CODEWITHSUNDEEP
javaalgorithmdata-structures
brain storm
brain storm

Reputation: 31262

efficient way to remove elements from list of ranges from a bigger range

I am looking for an efficient way to remove a list of ranges from a bigger range. The list of ranges will be contained with the bigger range

eg: 

Bigger range: (0,10) 
List of Ranges:  [(2,7),(4,6),(6,8)]
expected result: {0,1,9,10}

I have an implementation below, but it is O(n2) and takes additional space of size O(n); 

import java.util.ArrayList;
import java.util.HashSet;
import java.util.List;
import java.util.Set;

/***
* input -> (0,10) and {(2,7),(4,6),{6,8}}
 * output -> {0,1,9,10}
 ***/
public class RemoveRanges {

    public static class Range {
        int start;
        int end;

        public Range(int x, int y){
            this.start = x;
            this.end = y;

        }
    }

    public static void main(String[] args) {

        Range outer = new Range(0,10);
        Range r1 = new Range(2,7);
        Range r2 = new Range(4,6);
        Range r3 = new Range(6,8);
        List<Range> rangesToBeRemoved = new ArrayList<>();
        rangesToBeRemoved.add(r1);
        rangesToBeRemoved.add(r2);
        rangesToBeRemoved.add(r3);

        System.out.println(removeRanges(outer, rangesToBeRemoved));

    }

    public static Set<Integer> removeRanges(Range outer, List<Range> rangesToBeRemoved ) {

        Set<Integer> outerElements = new HashSet<>();

        for (int i = outer.start; i<=outer.end;i++ ){
            outerElements.add(i);
        }

        for (Range range : rangesToBeRemoved) {
            for (int j = range.start; j<=range.end; j++) {
                outerElements.remove(j);
            }
        }
        return outerElements;
    }
}

Upvotes: 4

Views: 692

Answers (6)

Sergey Prosin
Sergey Prosin

Reputation: 711

I decided to post another answer to show the optimized solution which has O(1)+O(m) complexity where m - the number of ranges so it doesn't depend on the size of the outer range. However, it requires O(n) memory.

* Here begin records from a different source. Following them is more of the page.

Relaxed structures: TaW2CN2

The amount of P in TaW2CN2 was varied, by putting it in place of one N atom (next to 3 Ta and 3 W) in cells of 36, 18 and 12 atoms. In each cell the atoms and the lattice relaxed.

P substituting for N (next to 3 Ta and 3 W) in TaW2CN2 (Cm), 8.33% P, relaxed in PBE (Quantum ESPRESSO):
36
Lattice="7.6969 0 -0.1273 2.7169 4.4212 5.6967 2.7169 -4.4212 5.6967" pbc="T T T"
Ta 1.21 0 0.909
P 6.609 0 1.174
W 7.14 -1.544 2.827
W 3.285 0 2.846
W 7.14 1.544 2.827
C 4.912 -1.488 3.129
C 8.799 0 3.082
C 4.912 1.488 3.129
W 9.328 -1.47 4.61
W 9.328 1.47 4.61
W 5.464 -2.947 4.659
W 5.467 0 4.666
W 5.464 2.947 4.659
N 3.297 -2.942 5.031
N 7.108 -1.453 4.984
N 3.27 0 5.049
N 7.108 1.453 4.984
N 3.297 2.942 5.031
Ta 7.589 -2.872 6.575
Ta 3.81 -1.473 6.642
Ta 7.655 0 6.58
Ta 3.81 1.473 6.642
Ta 7.589 2.872 6.575
N 5.464 -2.926 6.93
N 9.313 -1.445 6.863
N 5.456 0 6.902
N 9.313 1.445 6.863
N 5.464 2.926 6.93
W 5.997 -1.47 8.529
W 9.838 0 8.459
W 5.997 1.47 8.529
C 11.498 -1.473 8.749
C 11.498 1.473 8.749
C 7.629 0 8.814
W 12.061 0 10.228
N 9.8 0 10.659

P substituting for N (next to 3 Ta and 3 W) in TaW2CN2 (Cm), 16.7% P, relaxed in PBE (Quantum ESPRESSO):
18
Lattice="-3.8842 -4.4584 0.0677 -3.8842 4.4584 0.0677 1.1474 0 -5.7998" pbc="T T T"
Ta -1.711 -1.564 -4.782
Ta -1.711 1.564 -4.782
Ta -5.411 0 -4.747
P 0.032 0 -4.504
N -3.854 -1.475 -4.412
N -3.854 1.475 -4.412
W -3.303 -2.909 -2.761
W -3.316 0 -2.806
W -3.303 2.909 -2.761
C -1.652 -1.502 -2.525
C -1.652 1.502 -2.525
C -5.52 0 -2.444
W -1.077 0 -1.054
W -4.988 -1.48 -0.909
W -4.988 1.48 -0.909
N -3.301 -2.988 -0.602
N -3.369 0 -0.609
N -3.301 2.988 -0.602

P substituting for N (next to 3 Ta and 3 W) in TaW2CN2 (Cm), 25% P, relaxed in PBE (Quantum ESPRESSO):
12
Lattice="-3.9228 1.505 0.065 3.9173 4.5012 -0.077 -2.7618 -1.4873 -5.7593" pbc="T T T"
Ta -1.601 1.588 -4.862
Ta -1.749 4.456 -4.81
N 0.008 3.035 -4.511
P -3.888 1.475 -4.435
W 0.593 4.438 -2.851
W 0.581 1.564 -2.839
C -1.662 1.509 -2.538
C -1.654 4.504 -2.538
W -1.109 0.028 -0.998
W -1.105 2.991 -1.05
N 0.544 1.5 -0.683
N 0.584 4.52 -0.694

Relaxed structures: GeTe

In GeTe, every Te atom was replaced by S or Se. Each began in the structure of GeTe, and the atoms and the lattice relaxed within its symmetry.

GeTe (Fm-3m), relaxed in r2SCAN (GPAW):
{"group": "Fm-3m", "cell": {"a": 5.953}, "sites": [["Ge", "4a", 0, 0, 0], ["Te", "4b", 0, 0, 0.5]]}
Relaxed point defects in GeMgLa2O6 (R-3)

Each is one defect in a periodic cell, named by the atoms that it adds and removes. Nearby atoms may have rearranged, and its site needn't be the most stable one. Unless it was free, the lattice is the bulk crystal's, which may come from another functional.

One interstitial H atom (Ge4HLa8Mg4O24, net moment 1 μB), relaxed in r2SCAN with the lattice free:
41
Lattice="5.502 3.2026 -4.5126 5.5229 -3.195 4.544 -0.017 -6.3502 -4.4943" pbc="T T T"
La 5.38 -3.158 -5.751
O 6.714 -1.067 -5.554
O 4.018 -5.501 -5.296
O 6.813 -5.256 -5.286
Ge 8.23 -1.555 -4.484
Ge 5.463 -6.369 -4.42
O 4.219 -2.395 -3.69
La 5.376 -0.093 -3.586
O 1.541 -2.661 -3.478
O 4.3 2.169 -3.469
O 1.487 -6.825 -3.446
La 8.229 -4.764 -3.361
O 7.101 -2.627 -3.381
O 10.682 -4.852 -3.331
La 2.796 -4.741 -3.261
O 7.894 -0.085 -3.332
O 2.681 -0.25 -3.156
O 5.386 -5.041 -3.069
Mg 2.752 -7.929 -2.223
Mg 5.479 -3.159 -2.224
H 6.129 1.174 -1.976
O 8.3 -6.107 -1.312
O 5.582 -1.275 -1.348
La 8.152 -1.531 -1.183
O 3.062 -6.222 -1.127
O 3.842 -3.659 -1.067
O 9.374 -3.682 -1.05
O 0.304 -1.493 -1.138
O 9.55 0.544 -1.064
O 6.648 -8.498 -1.045
La 5.53 -6.327 -0.999
La 2.769 -1.507 -1.014
O 6.727 -3.965 -0.795
Ge 8.221 -4.773 0.035
Ge 11.009 0.009 0.022
O 6.944 -0.861 0.908
O 4.288 -1.109 1.024
O 4.238 -5.276 1.066
La 5.564 -3.178 1.257
Mg 5.495 -6.355 2.273
Mg 8.263 -1.6 2.286

Relaxed crystal structures

GaAl3 (Pm-3m), relaxed in r2SCAN:
{"group": "Pm-3m", "cell": {"a": 4.008}, "sites": [["Ga", "1a", 0, 0, 0], ["Al", "3c", 0, 0.5, 0.5]]}

Zn3Ga (Pm-3m), relaxed in r2SCAN:
{"group": "Pm-3m", "cell": {"a": 3.922}, "sites": [["Zn", "3c", 0, 0.5, 0.5], ["Ga", "1a", 0, 0, 0]]}

La3Ga (Pm-3m), relaxed in r2SCAN:
{"group": "Pm-3m", "cell": {"a": 4.933}, "sites": [["La", "3c", 0, 0.5, 0.5], ["Ga", "1a", 0, 0, 0]]}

It also doesn't use any classes and should work blazing fast.

Happy to hear comments.

The code is below:

import java.util.ArrayList;
import java.util.HashSet;
import java.util.List;
import java.util.Set;
import java.util.Arrays;

/***
* input -> (0,10) and {(2,7),(4,6),{6,8}}
 * output -> {0,1,9,10}
 ***/
public class Main {

    public static class Range {
        int start;
        int end;

        public Range(int x, int y){
            this.start = x;
            this.end = y;

        }
    }

    public static void main(String[] args) {

        Range outer = new Range(0,10);
        Range r1 = new Range(2,7); //sorted ranges by range.start
        Range r2 = new Range(4,6);
        Range r3 = new Range(6,8);
        List<Range> rangesToBeRemoved = new ArrayList<>();
        rangesToBeRemoved.add(r1);
        rangesToBeRemoved.add(r2);
        rangesToBeRemoved.add(r3);


        printRange(outer, removeRanges(outer, rangesToBeRemoved));

    }

    public static void printRange(Range outer, int[] indexes)
    {
        int outerRangeSize = outer.end - outer.start + 2;
        int rangeShift = - (outer.start - 1);
        int current = 0;
        int currentNext = ((indexes[current] > 0) ? indexes[current] : current + 1);

        while (currentNext - rangeShift <= outer.end)
        {
            System.out.println(currentNext - rangeShift);
            current = currentNext;
            currentNext = ((indexes[current] > 0) ? indexes[current] : current + 1);
        }

    }

    public static int[] removeRanges(Range outer, List<Range> rangesToBeRemoved ) {
        int outerRangeSize = outer.end - outer.start + 2;
        int rangeShift = - (outer.start - 1);

        int[] outerElementsIndexes = new int[outerRangeSize];

        int currentIndex = 0; // point ot the first element in array
        int currentIndexNext = 1;

        for (Range range : rangesToBeRemoved) {
            if (currentIndex >= outerRangeSize) break;
            int nextIndexStart = range.start + rangeShift - 1; //calculate what index we should start from to exclude the range
            if (nextIndexStart < 0) nextIndexStart = 0;
            int nextIndexEnd = range.end + rangeShift + 1; // where we should jump to
            if (nextIndexEnd <= currentIndexNext) continue; // if we already skipped the range we're trying to exclude
            if (nextIndexStart <= currentIndexNext)
            {
              outerElementsIndexes[currentIndex] = nextIndexEnd; // case where we should extend the excluded range because it's intecepted with the last one we skipped

                currentIndexNext = nextIndexEnd;
            }
            else
            {
              outerElementsIndexes[nextIndexStart] = nextIndexEnd; // just exclude the range
              currentIndex = nextIndexStart;
              currentIndexNext = nextIndexEnd;
            }
        }
        return outerElementsIndexes;
    }
}

Upvotes: 1

hk6279
hk6279

Reputation: 1879

Refer to @Bohemian idea by changing your method from "add all element then remove by range" to "add element out of remove range"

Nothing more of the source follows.